When Williams caught the go-ahead touchdown pass in the closing seconds of Tampa Bay's 18-17 victory Sunday over the St. Louis Rams, the 6-foot, 247-pound Blount sprinted from the bench area to congratulate the veteran he's competing with for playing time.
"It was awesome," said the former Oregon star, who was one of five prospects featured in NFL.com's On the Fringe during training camp. "Everybody else had their helmets on, so I was afraid I was going to get hit in the head by somebody trying to celebrate with him."
The winning catch, at the end of a 16-play, 81-yard drive, might not have been possible without a breakout performance from Blount, the rookie running back best known for punching an opposing player after a game in college.
Blount, signed the week of the season opener after being released by Tennessee, might have earned an expanded role in the Buccaneers' offense this week against Arizona. He rushed for a career-best 72 yards on 11 carries, including 66 yards on 10 runs in the second half to help Bucs (4-2) overcome a 17-3 deficit.
Blount, 23, went undrafted after being suspended at Oregon for punching Boise State's Byron Hout after a loss in the Ducks' 2009 season opener. He signed with the Tennessee Titans in April and remained with them through training camp and the preseason.
Intrigued by Blount's combination of size, speed, quickness and power and hoping to find a big back capable of sharing playing time with Williams, coach Raheem Morris and general manager Mark Dominick were eager to give him a chance to stick with Tampa Bay.
Blount flashed his potential in his pro debut in Week 3, rushing for 27 yards on six carries and scoring his first NFL touchdown during a loss to Pittsburgh.
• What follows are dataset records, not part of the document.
Computed properties of CsKHgO2 (I4mm)

CsKHgO2 was modelled from CsRbHgO2 (I4mm) by replacing Rb by K.

How was it computed?
We optimised the atoms and lattice with plane-wave HSE06 in VASP, keeping the symmetry. For comparison we relaxed it with r2SCAN (VASP) and the machine-learned potential SevenNet-l3i5+D3(BJ).

Computing times, on virtual CPUs of a shared Intel Xeon server
Method | k-points | One run
HSE06 (VASP) | 4×4×4 | not given
r2SCAN (VASP) | 6×6×6 | not given
LAK (VASP) | 6×6×6 | not given
TASK (GPAW) | 6×6×6 | 7.3 min on 4 CPUs
B3LYP (VASP) | 3×3×3 | not given
SevenNet-l3i5+D3(BJ) | n/a | under 1 s on 1 CPU
One run is the wall time to compute the 5-atom cell from scratch, at fixed geometry with those k-points, plus any analysis of its bands, orbitals and charges, which differs between methods. Semilocal runs correct the energies, forces and stresses of HSE06 (VASP) for a coarse k-mesh, and a single run's time leaves them out.

Spin-orbit coupling is left out of the properties listed below, though the crystal holds Hg. The HSE06 k-mesh is coarse, which can put its gap about 0.05 eV off.

Where are the atoms?
Tetragonal, I4mm (No. 107), with a = 4.255 Å, c = 14.396 Å
O 2a (0, 0, 0.4707), 2a (0, 0, 0.1960)
K 2a (0, 0, 0.6636)
Cs 2a (0, 0, 0.0007)
Hg 2a (0, 0, 0.3333)

Cs has 5 O at 2.81 to 3.04 Å; K has 5 O at 2.78 to 3.04 Å.

What does the calculation predict?
Property | Method and value
Band gap (eV) | HSE06 gives 3.46, r2SCAN gives 2.39
Formation energy (eV/atom) | HSE06 gives −0.994, r2SCAN gives −1.137, SevenNet-l3i5+D3(BJ) gives −1.101
Volume per atom (Å³) | HSE06 gives 26.06, r2SCAN gives 25.50, SevenNet-l3i5+D3(BJ) gives 25.48
Bulk modulus (GPa) | SevenNet-l3i5+D3(BJ) gives 25
Harmonic-mean electron mass (m_e) | r2SCAN gives 0.872
Harmonic-mean hole mass (m_e) | r2SCAN gives 1.70

In HSE06 the gap is indirect; the valence edge is mainly O p; the conduction edge is mainly O p and Hg d. TASK in the program GPAW disagrees on the harmonic-mean electron mass, giving 1.208 m_e.

What is known of its stability?
At 0 K, PBEsol in the program Quantum ESPRESSO finds no imaginary vibration at the zone centre.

He was less successful the next time out, gaining three yards on four carries in a win over Cincinnati two weeks ago.
The rookie would have had an even bigger day against the Rams if tackle Jeremy Trueblood hadn't drawn a penalty for pushing a defender in the back on his long run up the right sideline.
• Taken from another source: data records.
Crystal record: YAu4Sn (P6/mmm)

The starting structure is a calculated one from the Alexandria database (agm005813999).

Method
Our DFT code relaxed the cell in r2SCAN, with our DFT code's soft PAW datasets, plane waves to 500 eV, Gaussian smearing of 0.1 eV. A copy was also relaxed with the hybrid HSE06 (our DFT code), PBEsol (our DFT code) and the machine-learned potential PET-OMat-S.

Computing times, on virtual CPUs of a shared AMD EPYC server
Method | k-points | One run
r2SCAN (our DFT code) | 9×9×6 | 52 s on 1 CPU
r2SCAN (GPAW) | 9×9×6 | not given
PBEsol (our DFT code) | 9×9×6 | 29 s on 1 CPU
r2SCAN+SOC (our DFT code) | 9×9×6 | 65 s on 2 CPUs
TASK (VASP) | 9×9×6 | not given
HSEsol (our DFT code) | 7×7×5 | 31 s on 4 CPUs
HSE06 (our DFT code) | 7×7×5 | 35 s on 4 CPUs
PET-OMat-S | n/a | under 1 s on 1 CPU
One run is the wall time to compute the 6-atom cell from scratch, at fixed geometry with those k-points, plus any analysis of its bands, orbitals and charges, which differs between methods.

HSE06 tends to make a metal's bands too wide and its moments too large, so a GGA is often nearer to measurement. The density of states is a broadened average over interpolated bands, and can be 20% or more from the value at the Fermi level itself. A review of the runs doubts the density of states from HSE06 (our DFT code) and HSEsol (our DFT code), as the k-mesh, or the interpolation on it, may be too coarse.

Properties
Property | r2SCAN | HSE06 | PBEsol | PET-OMat-S
Formation energy (eV/atom) | −0.474 | −0.459 | −0.473 | −0.492
Volume per atom (Å³) | 20.73 | 20.72 | 20.05 | 21.22
Bulk modulus (GPa) | n/a | n/a | 109 | 87
Density of states at E_F (states/eV per atom) | 0.41 | 0.33 | 0.44 | n/a
Shear modulus (GPa) | n/a | n/a | 16 | 14
Debye temperature from elasticity (K) | n/a | n/a | 136 | 125
Highest phonon at Γ (cm⁻¹) | n/a | 189 | 193 | 165

It has no band gap in r2SCAN. It has none in HSEsol or HSE06 either.

Stability
At 0 K, PBEsol finds no imaginary vibration at the zone centre.

Structure
data_YAu4Sn
_symmetry_space_group_name_H-M 'P6/mmm'
_symmetry_Int_Tables_number 191
_cell_length_a 4.766
_cell_length_b 4.766
_cell_length_c 6.324
_cell_angle_alpha 90
_cell_angle_beta 90
_cell_angle_gamma 120
loop_
_atom_site_label
_atom_site_fract_x
_atom_site_fract_y
_atom_site_fract_z
Y1 0 0 0
Sn1 0 0 0.5
Au1 0.3333 0.6667 0.2469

"You can't say enough about the young man. ... He runs hard, he runs resilient, he runs tough," Morris said. "He's kind of a symbol of our football team. ... He's young, he's in the fight, he's playing fast, he's playing hard. He's learning every single day."
Nevertheless, the coach has been reluctant to use Blount because he's still learning pass protection responsibilities.
Even after Sunday's strong performance, Morris is not ready to thrust Blount into a starting role ahead of Williams, who's averaging 2.5 yards per carry. Blount has averaged 4.9 yards per attempt in the three games he's been active.
"Everybody has a role right now for us, and we're not going to play the game of fighting daggers and throwing stones for who's going to run out of the tunnel," Morris said.
Williams, the 2005 NFL Offensive Rookie of the Year who been slowed much of his career by injuries, rushed for 12 yards on four carries against the Rams. He led the team with eight receptions for 34 yards, including the 1-yard game-winner with 10 seconds left.
"You've got to keep getting better. You've got to grow each outing. Yesterday, we showed some growth," Morris said Monday.
"We showed what we can be by both backs going out there and being productive. One was very productive running the ball and the other was very productive with his pass catching ability and protection abilities. ... Those guys played well together."
The Bucs entered training camp with expectations that former 1,000-yard rusher Derrick Ward would share the workload with Williams.
When Ward struggled during the preseason, he was released. Kareem Huggins earned a shot at filling the role, but injuries took him out of the picture.
Offensive coordinator Greg Olson is encouraged by Blount's progress.
"We've always talked about it being a big man's game," Olson said. "He's obviously a big, big person. ... He's got tremendous strength and power, so we're excited. We think he'll get better as we go along."